MY DEAR INGERSOLL,—Thank you most heartily for the books—I am devouring them—they have found a hungry place, and they content it and satisfy it to a miracle. I wish I could hear you speak these splendid chapters before a great audience—to read them by myself and hear the boom of the applause only in the ear of my imagination, leaves a something wanting—and there is also a still greater lack, your manner, and voice, and presence.

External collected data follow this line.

Fe7SnAl4 (space group P-3m1, No. 164) by MACE-MPA-0 (machine-learned potential) (remark: without LO-TO splitting) => highest optical phonon frequency at Γ 314 cm-1
Sc3InAl2N6 (space group Amm2) by PET-MAD-S 1.6 (machine-learned potential) (remark: without LO-TO splitting) => highest optical phonon frequency at Γ 677 cm-1
ScMnPd2 (space group P4/mmm) by PBEsol (remark: without LO-TO splitting) => highest optical phonon frequency at Γ 252 cm-1
Sr4Bi2Se (space group I4/mmm) by MACE-MPA-0 (machine-learned potential) (remark: without LO-TO splitting) => highest optical phonon frequency at Γ 234 cm-1
Hf2RuAl3 (space group P6_3/mmc, No. 194) by PBEsol (remark: without LO-TO splitting) => highest optical phonon frequency at Γ 497 cm-1
Ti3V2C3N2 (space group I4/mmm, No. 139) by PBEsol (remark: without LO-TO splitting) => highest optical phonon frequency at Γ 695 cm-1
Zr2IrPt3Si4 (space group P-4m2, No. 115) by PET-OMat-S (machine-learned potential) (remark: without LO-TO splitting) => highest optical phonon frequency at Γ 474 cm-1
cinnabar-type HgSe (space group P3_221, No. 154), under an applied pressure of 2 GPa by r²SCAN+D3(BJ) (remark: without LO-TO splitting) => highest optical phonon frequency at Γ 218 cm-1; vs observed: HgSe (F-43m) at ambient pressure: highest zone-centre phonon = 133 cm⁻¹ (90 K, Raman scattering)
C4H3BrN2 (space group P21/c), at 2 GPa by HSE06+D3(BJ) (remark: without LO-TO splitting) => highest optical phonon frequency at Γ 3216 cm-1
Co4CdIn3 (space group P4/mmm, No. 123) by PBEsol (remark: without LO-TO splitting) => highest optical phonon frequency at Γ 218 cm-1
Nb3ZrBi2P2 (space group P3m1, No. 156) by PET-OMat-S (machine-learned potential) (remark: without LO-TO splitting) => highest optical phonon frequency at Γ 402 cm-1
C28H16S2 (space group P21/c), at 1.5 GPa by rVV10 (remark: without LO-TO splitting) => highest optical phonon frequency at Γ 3200 cm-1
ScGaN2 (space group R-3m, No. 166) by r2SCAN (remark: without LO-TO splitting) => highest optical phonon frequency at Γ 657 cm-1
half-Heusler ZrPdPb (space group F-43m) by EAM (force field) (remark: without LO-TO splitting) => highest optical phonon frequency at Γ 140 cm-1
V2MoSi5C8 (space group R3m, No. 160) by PET-OMAD-S (machine-learned potential) (remark: without LO-TO splitting) => highest optical phonon frequency at Γ 838 cm-1
Ca4Ni4Pb (space group C2/m) by MACE-MPA-0 (machine-learned potential) (remark: without LO-TO splitting) => highest optical phonon frequency at Γ 215 cm-1
PtCuPS2 (space group Cmc21) by PBEsol (remark: without LO-TO splitting) => highest optical phonon frequency at Γ 471 cm-1
NaNCO (space group R3m, No. 160), under biaxial strain of +2.4% in the (0001) plane by PBEsol (remark: without LO-TO splitting) => highest optical phonon frequency at Γ 2255 cm-1
Pt2AgS4 (space group P2/m) by MACE-MPA-0 (machine-learned potential) (remark: without LO-TO splitting) => highest optical phonon frequency at Γ 360 cm-1
NaICl2 (space group P6_3/mmc, No. 194) by PBEsol (remark: without LO-TO splitting) => highest optical phonon frequency at Γ 291 cm-1
TaIr2In (space group P4/mmm, No. 123) by PET-OMat-S (machine-learned potential) (remark: without LO-TO splitting) => highest optical phonon frequency at Γ 196 cm-1
CsAuTeSe2 (space group C2/c, No. 15) by PET-OMat-S+D3(BJ) (machine-learned potential) (remark: without LO-TO splitting) => highest optical phonon frequency at Γ 224 cm-1
CaCuCl6 (space group R-3, No. 148) by SevenNet-0 (machine-learned potential) (remark: without LO-TO splitting) => highest optical phonon frequency at Γ 308 cm-1
HfZrTaTe6 (space group Cm) by rVV10 (remark: without LO-TO splitting) => highest optical phonon frequency at Γ 200 cm-1
Rh10SnGe5 (space group Pm, No. 6) by PET-OMAD-S (machine-learned potential) (remark: without LO-TO splitting) => highest optical phonon frequency at Γ 276 cm-1
Ba2Zr2N5 (space group P4/mmm, No. 123) by SevenNet-0 (machine-learned potential) (remark: without LO-TO splitting) => highest optical phonon frequency at Γ 688 cm-1
Sc3Ir2Hg3 (space group P-62m, No. 189) by MACE-MPA-0 (machine-learned potential) (remark: without LO-TO splitting) => highest optical phonon frequency at Γ 206 cm-1
CsCuGeF6 (space group P312, No. 149) by r2SCAN (remark: without LO-TO splitting) => highest optical phonon frequency at Γ 592 cm-1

The Chicago speech arrived an hour too late, but I was all right anyway, for I found that my memory had been able to correct all the errors. I read it to the Saturday Club (of young girls) and told them to remember that it was doubtful if its superior existed in our language.
Truly Yours,
S. L. CLEMENS.
The reader may remember Mark Twain's Whittier dinner speech of 1877,
and its disastrous effects. Now, in 1879, there was to be another
Atlantic gathering: a breakfast to Dr. Oliver Wendell Holmes, to
which Clemens was invited. He was not eager to accept; it would
naturally recall memories of two years before, but being urged by
both Howells and Warner, he agreed to attend if they would permit
him to speak. Mark Twain never lacked courage and he wanted to
redeem himself. To Howells he wrote:
To W. D. Howells, in Boston:
HARTFORD, Nov. 28, 1879.
MY DEAR HOWELLS,—If anybody talks, there, I shall claim the right to say a word myself, and be heard among the very earliest—else it would be confoundedly awkward for me—and for the rest, too. But you may read what I say, beforehand, and strike out whatever you choose.
Of course I thought it wisest not to be there at all; but Warner took the opposite view, and most strenuously.
Speaking of Johnny's conclusion to become an outlaw, reminds me of Susie's newest and very earnest longing—to have crooked teeth and glasses—“like Mamma.”